Driver’s licenses in some states have hologram images buried in them in order to ensure authenticity, Krauss said. Licenses with holograms will also be accepted as proof of age at college events, she said.

Dean of Student Affairs Betty Trachtenberg said the change is meant to prevent students from creating fake Yale IDs, which has been a common problem in the past.

“The old ID card is very easy to duplicate,” Trachtenberg said. “We have a card now that has joined the 20th century, not to mention the 21st century.”

Jonathan Edwards College Master Gary Haller said he often observes underage drinking at JE events — such as the annual Spider Ball in the spring — even when students are required to present proof of age.

Current University ID cards are protected by a clear laminate material meant to provide resistance to abrasions, moisture and chemicals, Director of Finance and Administration Victor Stein said.
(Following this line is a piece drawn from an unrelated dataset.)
top is the perfect cell's highest level, moved by DD-RSH-CAM's step from its k-point to the true top. The gap of 6.88 eV is DD-RSH-CAM's by our DFT code on r²SCAN's structure, plus the 0.01 eV by which relaxing widened it at the cell's k-point. DD-RSH-CAM's share of exact exchange falls from 100% at short range to 25% at long range, which is the inverse of the crystal's electronic permittivity, and is half way between at 0.3 Å.", "A charge of +1 isn't counted, since its last carriers may belong to the host, and stay near the defect only in so small a cell. But it may be a real state of the defect.", "At each structure's end our DFT code searched for a lower electronic state, with the net spin free. The atoms were held in that search, so it can miss a state that is lower only once they have moved. At a charge of +1 the state that counts is that search's, with opposed moments and no net spin, and lies 0.87 eV below the state with no net spin from which the search began, which is part of its gain on relaxing.", "With r²SCAN, VASP also relaxed the states that are stable or nearly so in a larger supercell, of 168 atoms whose images lie 13.2 Å apart, and corrected them likewise. That changed their energies by −0.02 eV at 0 and −0.01 eV at −1. DD-RSH-CAM wasn't run in that cell, and its energies at those charges are given the same changes. Any other charge takes the change of the nearest one that was repeated without a trapped carrier. Where its own hole is spread and not trapped, that state takes the change of the one without it.", "As the Fermi level rises through the gap, the defect's charge seems to go from +1 to 0, then −1. (+1/0) isn't settled, and came out 0.18 eV above the valence-band top and 6.70 eV below the conduction-band bottom. (0/−1) lies 1.33 eV above the valence-band top and 5.55 eV below the conduction-band bottom.", "Counting from the valence-band top, the study from r²SCAN's energies, in HSE06's gap of 5.8 eV, has (0/−1) at 0.87 eV. That puts (0/−1) 4.89 eV below HSE06's conduction-band bottom.", "At a charge of −1, it has 4 N at 1.83 Å, where Si had 4 N at 1.73 Å. At a charge of 0, with one unpaired electron and 67% of the atoms' spin on one N, it has 4 N at 1.81 to 1.92 Å, where Si had 4 N at 1.73 Å. At a charge of +1, it has 4 N at 1.80 to 1.93 Å, where Si had 4 N at 1.73 Å.", "The defect's own relaxation in DD-RSH-CAM gained 1.02 eV at +1, 0.08 eV at 0 and 0.01 eV at −1.", "At a charge of 0 the defect can capture an electron from the conduction-band bottom, which frees 5.55 eV. The atoms then move, by 1.2 amu^½ Å in mass-weighted distance, and give 1.03 eV to phonons, so the emission peaks at 4.52 eV. Of that relaxation, 0.24 eV is the correction for the cell's size, mostly for the ions' polarisation beyond it. The motion and its forces are only those within the cell. By the forces that set off that motion, the phonons' mean energy is 87 meV, and so the Huang–Rhys factor is 12. That makes the band 0.71 eV wide at half its height in the cold, and 0.73 eV at 300 K. The two states' parabolas cross 5.0 eV up, which is the classical barrier to capture without light. Any error in DD-RSH-CAM's gap passes into these energies. Stiff modes rule the phonons' mean energy, so the Huang–Rhys factor is a lower bound. This hybrid's light, as it's calculated here, wasn't checked against measurement.", "This Al has no valence electron left to give once the defect's charge is −1, so at +1 the further holes are on the host's atoms."]}, "run_times": ["HSE06 single point, with a search for lower states, in our DFT code (84 atoms): 217 s on 8 vCPUs (AMD EPYC).", "HSE06 relaxation, with a search for lower states, in our DFT code (84 atoms): 79 s on 8 vCPUs (AMD EPYC).", "HSE06 band edges of the host in our DFT code (14 atoms): 9 s on 16 vCPUs (AMD EPYC).", "HSE06 relaxation, with a search for lower states, in our DFT code, 3 runs (84 atoms): 17 to 34 s each on one H200.", "HSE06 relaxation, with a search for lower states, in our DFT code (84 atoms): 22 s on one H100.", "DD-RSH-CAM single point, with a search for lower states, in our DFT code (84 atoms): 264 s on 8 vCPUs (AMD EPYC).", "DD-RSH-CAM relaxation, with a search for lower states, in our DFT code (84 atoms): 142 s on 8 vCPUs (AMD EPYC).", "DD-RSH-CAM band edges of the host in our DFT code (14 atoms): 12 s on 16 vCPUs (AMD EPYC).", "DD-RSH-CAM relaxation, with a search for lower states, in our DFT code (84 atoms): 45 s on one H100.", "DD-RSH-CAM relaxation, with a search for lower states, in our DFT code, 3 runs (84 atoms): 24 to 31 s each on one H200.", "HSE06 single point, with a search for lower states, in our DFT code (84 atoms): 13 s on one H100.", "DD-RSH-CAM single point, with a search for lower states, in our DFT code (84 atoms): 14 s on one H200.", "HSE06 single point of a reference in our DFT code, 2 runs (1 to 2 atoms): 12 to 13 s each on 8 vCPUs (AMD EPYC).", "r²SCAN single point, with a search for lower states, in our DFT code, 3 runs (84 atoms): 31 to 74 s each on 8 vCPUs (AMD EPYC).", "r²SCAN single point of a reference in our DFT code, 2 runs (1 to 2 atoms): 3 s each on 8 vCPUs (AMD EPYC).", "G₀W₀ of the host in our DFT code (14 atoms): 8 s on 16 vCPUs (AMD EPYC).", "G₀W₀ of a doped supercell in our DFT code (84 atoms): 60 s on 16 vCPUs (AMD EPYC)."]}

the lowest there, nor its charge the stable one. The cell has one defect for about 100 O, and a uniform background cancels any charge. Its O are matched to the perfect film's by the least movement, which also names any vacant site, and a distance from the defect is from the nearest of that site and its H. r²SCAN and LAK are meta-GGAs, and HSE06 is a screened hybrid. A shift is a core electron's binding energy, as XPS sees it, less its element's mean in the perfect cell. An initial-state shift has no hole, and is that of the depth of r²SCAN's 1s level, for the metals too. A shift with the hole comes from the cost in total energy of taking an electron from one atom's O 1s, In 3d, Ga 2p or Zn 2p shell and out of the cell, while the valence electrons relax, without spin, and the atoms and the other core electrons are held. That cost less the 1s level's depth is set against its mean over eight O, or two atoms of that metal, drawn at random from the perfect cell, and the difference is added to the initial-state shift. A defect's cell is aligned with the perfect one on the levels of the half of the atoms that lie furthest from the defect. The atoms described are any hydroxyl's O, the nearest metal to any H on metal and, where electrons are trapped, the nearby metal or pair of metals whose spheres gain most s electrons in r²SCAN. Beside an H, those must also match the metals that hold the electrons in our DFT code. In a few per cent of traps, the second metal so chosen holds little of them. If that leaves no O or no metal, the most changed one is added, which is that within 4 Å whose 1s level the defect moves most, up or down. In, Ga and Zn count as bonded to O within 2.65, 2.35 and 2.5 Å, and to H within 2.45, 2.2 and 2.25, and H to O within 1.3. An initial-state shift can have the wrong sign beside a defect: in our first 450 or so defects, r²SCAN's hole added 0.4 to 1.0 eV at a hydroxyl, and took 0.3 to 1.0 eV from a metal with trapped electrons, 0.2 ± 0.1 from a hydride's metal and 0.1 ± 0.2 from an O beside a vacancy. Beside a charged defect that was alone, with no free carriers, the shifts would be roughly 0.2 eV higher for each positive charge and lower for each negative one, which can be 100% of them, and that isn't added. The few drawn atoms leave the zero of the shifts with a hole unsure by about 0.04 eV, or 8% of a shift of 0.5 eV. In five defects' cells, a cutoff of 600 eV or four k-points moved r²SCAN's shifts by at most 0.01 eV, or 2% of their mean size. Between gases, such shifts were within about 5% of those of PySCF with all electrons, though each metal had only two or three gases. No larger cell was tried, and no second code has repeated a film. Against hydroxyls' measured O 1s shifts in eight crystalline hydroxides and oxyhydroxides, r²SCAN's were 13% (0.15 eV) off on average, mostly too small, which passes our bar of 25%. LAK's were 11% off, and HSE06's 12%. In amorphous InGaZnO₄, ZnGa₂O₄ and ZnAl₂O₄, seven separations of O 1s from a metal's line, less the same in that metal's own oxide, were 78% (0.19 eV) off in r²SCAN, which misses that bar, though the sources themselves scatter by about 0.3 eV. The shifts of metal–metal bonds in GaSe and InSe had the right sign and were 33% too small, but are too few for a test. No shift at a vacancy or a hydride was checked."], "members": [{"member": "cell 5, site 152, In 7 (4 O and 1 H)", "r²SCAN": 0.74, "LAK": 0.76, "HSE06": 0.78}, {"member": "cell 6, site 156, In 22 (5 O and 1 H)", "r²SCAN": 0.23, "LAK": 0.23, "HSE06": 0.23}, {"member": "cell 8,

The new cards will simply use a different gloss that contains a hologram in it.

“There will be no mass or mandatory replacement of ID cards,” Stein said in an e-mail. “When the new laminate material is received by the University from the manufacturer sometime during the spring 2007 term, all Yale ID cards produced from that time forward will be made with the new hologram.”

The ID Center will issue a new card, without charge, to any student who turns over his or her current ID in the spring, Stein said.

Saybrook College Master Mary Miller said the change will benefit students as well as the University because it will make the IDs harder to duplicate.

“This is a move to a different kind of ID card that many other institutions have taken,” she said. “No form of official identification, whether a driver’s license or a passport or Yale ID, should be able to be easily duplicated.”

But while administrators said they think the change is a reasonable precaution, some students said they think the move is unnecessary. Cristina Almendarez ’08 said she thinks the new policy is not likely to have a significant negative impact on campus social life. She said she has not seen enough students using fake IDs at college-sponsored events to warrant the new cards.

Wilma Bainbridge ’09 said she thinks spending money on minting new ID cards is a waste of the University’s resources. She too has not observed many underage students using fake IDs to drink at college-sponsored events, she said.

“College students drink all the time,” Bainbridge said. “It’s more the responsibility of the students to make sure they are making good decisions. I don’t think the administration should crack down on [fake IDs].”